In an Istanbul-based operation which was conducted across nine provinces, police arrested at least 17 people over suspected links with the terror group, said the sources who spoke on condition of anonymity due to restrictions on talking to the media.

FETÖ and its U.S.-based leader Fetullah Gülen orchestrated the defeated coup attempt of July 15, 2016, which left 250 people martyred and nearly 2,200 injured.

The arrests came after the Istanbul Chief Public Prosecutor’s Office issued arrest warrants for 36 FETÖ suspects, including academics, journalists, and former police officers.

The suspects were wanted by the police for using ByLock -- an encrypted mobile phone application used by FETÖ members to communicate during and after the defeated July 16, 2016 coup, the source added.
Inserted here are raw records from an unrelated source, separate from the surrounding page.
Relaxed structures: Fm-3m CaF2(110) on Fd-3m Ca2Ta2O7(110)

4 cells of CaF2(110) on 1 of Ca2Ta2O7(110), with [1-10] along [1-10]; the film is strained by −4.1% and −4.1% in the plane and +3.7% along its normal. The learned potential PET-MAD placed the film on the substrate, for up to three pairs of terminations. DFT then relaxed up to 6 Å on each side of the interface, with the rest of the substrate held and the rest of the film rigid, and the same atoms of each slab alone.

The strained slab of Fm-3m CaF2(110) alone (40 Ca and 80 F atoms), relaxed in r2SCAN+rVV10:
120
Lattice="7.3624 0 0 0 10.412 0 0 0 32" pbc="T T F"
F 0.003 0.04 7.04
F 3.684 0.038 7.04
F 0.003 2.617 7.041
F 3.684 2.618 7.041
F 0.003 5.246 7.04
F 3.684 5.244 7.04
F 0.003 7.823 7.042
F 3.684 7.824 7.04
Ca 1.844 1.328 7.206
Ca 5.524 1.328 7.206
Ca 1.844 6.534 7.205
Ca 5.524 6.534 7.205
Ca 0.002 3.932 8.979
Ca 3.684 3.932 8.98
Ca 0.003 9.137 8.979
Ca 3.684 9.138 8.98
F 1.843 0.055 9.068
F 5.524 0.055 9.068
F 1.843 2.602 9.068
F 5.524 2.602 9.068
F 1.843 5.261 9.068
F 5.524 5.261 9.068
F 1.843 7.808 9.068
F 5.524 7.808 9.068
F 0.002 2.664 11.025
F 3.683 2.664 11.025
F 0.002 5.2 11.024
F 3.683 5.2 11.024
F 0.002 7.87 11.024
F 3.683 7.87 11.025
F 0.002 10.406 11.024
F 3.683 10.406 11.024
Ca 1.843 1.329 11.053
Ca 5.524 1.329 11.053
Ca 1.843 6.535 11.053
Ca 5.524 6.535 11.053
F 1.842 0.059 13.016
F 5.523 0.059 13.016
F 1.842 2.599 13.016
F 5.524 2.599 13.016
Ca 0.002 3.932 13.016
Ca 3.683 3.932 13.016
F 1.842 5.265 13.016
F 5.523 5.265 13.016
F 1.842 7.805 13.016
F 5.524 7.805 13.016
Ca 0.002 9.138 13.016
Ca 3.683 9.138 13.016
Ca 1.842 1.329 15.006
Ca 5.523 1.329 15.006
F 0.002 2.662 15.006
F 3.683 2.662 15.006
F 0.002 5.202 15.006
F 3.683 5.202 15.006
Ca 1.842 6.535 15.006
Ca 5.523 6.535 15.006
F 0.002 7.868 15.006
F 3.683 7.868 15.006
F 0.002 10.408 15.006
F 3.683 10.408 15.006
F 1.842 0.059 16.995
F 5.523 0.059 16.995
F 1.842 2.599 16.995
F 5.524 2.599 16.995
Ca 0.002 3.932 16.995
Ca 3.683 3.932 16.995
F 1.842 5.265 16.995
F 5.523 5.265 16.995
F 1.842 7.805 16.995
F 5.524 7.805 16.995
Ca 0.002 9.138 16.995
Ca 3.683 9.138 16.995
Ca 1.842 1.329 18.985
Ca 5.523 1.329 18.985
F 0.002 2.662 18.985
F 3.683 2.662 18.985
F 0.002 5.202 18.985
F 3.683 5.202 18.985
Ca 1.842 6.535 18.985
Ca 5.523 6.535 18.985
F 0.002 7.868 18.985
F 3.683 7.868 18.985
F 0.002 10.408 18.985
F 3.683 10.408 18.985
F 1.843 0.062 20.982
F 5.524 0.062 20.982
F 1.843 2.594 20.983
F 5.524 2.594 20.983
Ca 0.002 3.931 20.956
Ca 3.683 3.931 20.956
F 1.843 5.268 20.982
F 5.524 5.268 20.982
F 1.843 7.8 20.983
F 5.524 7.8 20.983
Ca 0.002 9.137 20.956
Ca 3.683 9.137 20.956
F 0.003 2.658 22.943
F 3.684 2.658 22.943
F 0.003 5.204 22.942
F 3.684 5.204 22.942
F 0.003 7.864 22.943
F 3.684 7.864 22.943
F 0.003 10.41 22.942
F 3.684 10.41 22.942
Ca 1.843 1.328 23.035
Ca 5.525 1.328 23.035
Ca 1.843 6.534 23.035
Ca 5.525 6.534 23.035
Ca 0.005 3.929 24.801
Ca 3.686 3.929 24.801
Ca 0.005 9.136 24.801
Ca 3.686 9.136 24.801
F 1.846 0.011 24.98
F 5.527 0.011 24.98
F 1.845 2.641 24.987
F 5.527 2.641 24.987
F 1.846 5.217 24.98
F 5.527 5.217 24.98
F 1.845 7.847 24.987
F 5.527 7.847 24.987
Relaxed structures: P63mc ZnO(10-10) on Pna21 ZnGeN2(100)

2 cells of ZnO(10-10) on 1 of ZnGeN2(100), with [0001] along [001]; the film is strained by −0.4% and −0.7% in the plane and +0.7% along its normal. The learned potential PET-MAD placed the film on the substrate, for up to three pairs of terminations. DFT then relaxed up to 6 Å on each side of the interface, with the rest of the substrate held and the rest of the film rigid, and the same atoms of each slab alone.

The strained slab of P63mc ZnO(10-10) alone (32 O and 32 Zn atoms), relaxed in r2SCAN+rVV10:
64
Lattice="5.1819 0 0 0 6.4198 0 0 0 34.56" pbc="T T F"
O 0.519 0.821 6.97
O 0.519 4.031 6.971
Zn 2.326 0.823 7.303
Zn 2.326 4.033 7.302
Zn 5.101 2.426 7.802
Zn 5.1 5.636 7.802
O 3.14 2.428 7.932
O 3.14 5.638 7.932
O 0.539 2.423 9.752
Zn 2.497 2.424 9.831
O 0.54 5.633 9.752
Zn 2.497 5.633 9.831
O 3.144 0.819 10.725
Zn 5.121 0.817 10.695
O 3.143 4.029 10.726
Zn 5.121 4.027 10.695
O 0.535 0.818 12.58
Zn 2.511 0.814 12.577
O 0.535 4.028 12.58
Zn 2.511 4.024 12.577
O 3.127 2.422 13.529
Zn 5.103 2.42 13.531
O 3.127 5.632 13.529
Zn 5.103 5.63 13.531
O 0.535 2.423 15.397
Zn 2.511 2.419 15.395
O 0.535 5.633 15.397
Zn 2.511 5.628 15.395
O 3.127 0.817 16.346
Zn 5.103 0.815 16.349
O 3.127 4.027 16.346
Zn 5.103 4.025 16.349
O 0.535 0.818 18.214
Zn 2.511 0.814 18.212
O 0.535 4.028 18.214
Zn 2.511 4.024 18.212
O 3.127 2.422 19.164
Zn 5.103 2.42 19.166
O 3.127 5.632 19.164
Zn 5.103 5.63 19.166
O 0.535 2.423 21.032
Zn 2.511 2.419 21.029
O 0.535 5.633 21.032
Zn 2.511 5.628 21.029
O 3.127 0.817 21.981
Zn 5.103 0.815 21.983
O 3.127 4.027 21.981
Zn 5.103 4.025 21.983
O 0.555 0.82 23.835
O 0.555 4.03 23.835
Zn 2.532 0.817 23.866
Zn 2.532 4.027 23.866
Zn 5.091 2.425 24.73
Zn 5.091 5.634 24.73
O 3.133 2.423 24.807
O 3.133 5.633 24.807
O 0.551 2.428 26.629
O 0.551 5.638 26.629
Zn 2.511 2.426 26.758
Zn 2.511 5.636 26.758
Zn 4.918 0.823 27.258
Zn 4.918 4.033 27.258
O 3.111 0.821 27.59
O 3.111 4.031 27.59
Relaxed point defects in Ti5Si (R32)

Each is one defect in a periodic cell, named by the atoms that it adds and removes. Nearby atoms may have rearranged, and its site needn't be the most stable one. Unless it was free, the lattice is the bulk crystal's, which may come from another functional.

One Si vacancy (Si7Ti40, net moment 1.5 μB), relaxed in r2SCAN:
47
Lattice="5.0331 8.7175 0 0 -17.4351 0 0 -29.0585 -8.8439" pbc="T T T"
Ti 0.587 -42.152 -8.808
Ti 0.996 -39.482 -8.772
Ti 3.075 -37.745 -8.781
Ti 0.979 -30.784 -8.803
Ti 1.014 -27.368 -8.841
Ti 3.505 -22.955 -8.808
Ti 2.515 -33.431 -6.835
Ti 0.048 -29.064 -6.81
Ti 4.986 -29.057 -6.814
Ti 2.584 -24.665 -6.832
Si 2.525 -30.512 -6.678
Si 0.003 -34.859 -6.65
Si 0.027 -26.156 -6.625
Si 2.549 -21.79 -6.583
Ti 2.576 -27.559 -6.469
Ti 2.498 -18.888 -6.395
Ti 4.997 -14.551 -6.378
Ti 0.108 -31.923 -6.309
Ti 0.644 -27.659 -4.486
Ti 2.865 -14.527 -4.464
Ti 3.525 -25.843 -4.422
Ti 1.036 -24.98 -4.418
Ti 3.046 -23.198 -4.394
Ti 0.911 -21.519 -4.427
Ti 3.467 -20.573 -4.405
Ti 0.419 -18.924 -4.429
Ti 3.569 -17.209 -4.408
Ti 1.033 -16.36 -4.425
Ti 3.23 -11.917 -4.389
Ti 0.095 -14.561 -2.493
Ti 5.01 -14.586 -2.452
Ti 2.417 -18.916 -2.428
Ti 2.571 -10.042 -2.374
Ti 0.158 -11.736 -2.302
Si 2.53 -16.002 -2.231
Si 4.978 -11.608 -2.211
Si 2.555 -7.244 -2.194
Ti 0.049 -8.745 -2.019
Ti 5.029 -8.7 -1.983
Ti 2.467 -4.374 -2.017
Ti 2.628 -13.122 -1.884
Ti 1.026 -6.995 0.001
Ti 3.55 -6.054 -0.004
Ti 0.507 -4.352 -0.008
Ti 3.521 -2.676 -0.014
Ti 3.069 -0.043 -0.037
Ti 3.534 2.591 -0.013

In another operation in Istanbul, Gülen's fugitive nephew Tavus Bin Keysan Gülen was also apprehended on charges of having links to the terror group.

Nabbed during a raid on a house in Umraniye district in the Asian part of the city, Gülen's nephew would be transferred to northwestern province of Sakarya, the security sources said.

In central province of Konya, police apprehended two more suspects following Thursday's arrest warrants for 70 FETÖ suspects, including 58 former and active soldiers, the sources said.

The source said 64 suspects so far had been arrested during simultaneous operations across 27 provinces.

In central Yozgat province, security forces also arrested two more people including a military officer on terror charges, the local governor's office said in a statement.

Both of the suspects were remanded in custody, the statement said.

FETÖ is behind a long-running campaign to overthrow the state through the infiltration of Turkish institutions, particularly the military, police and judiciary.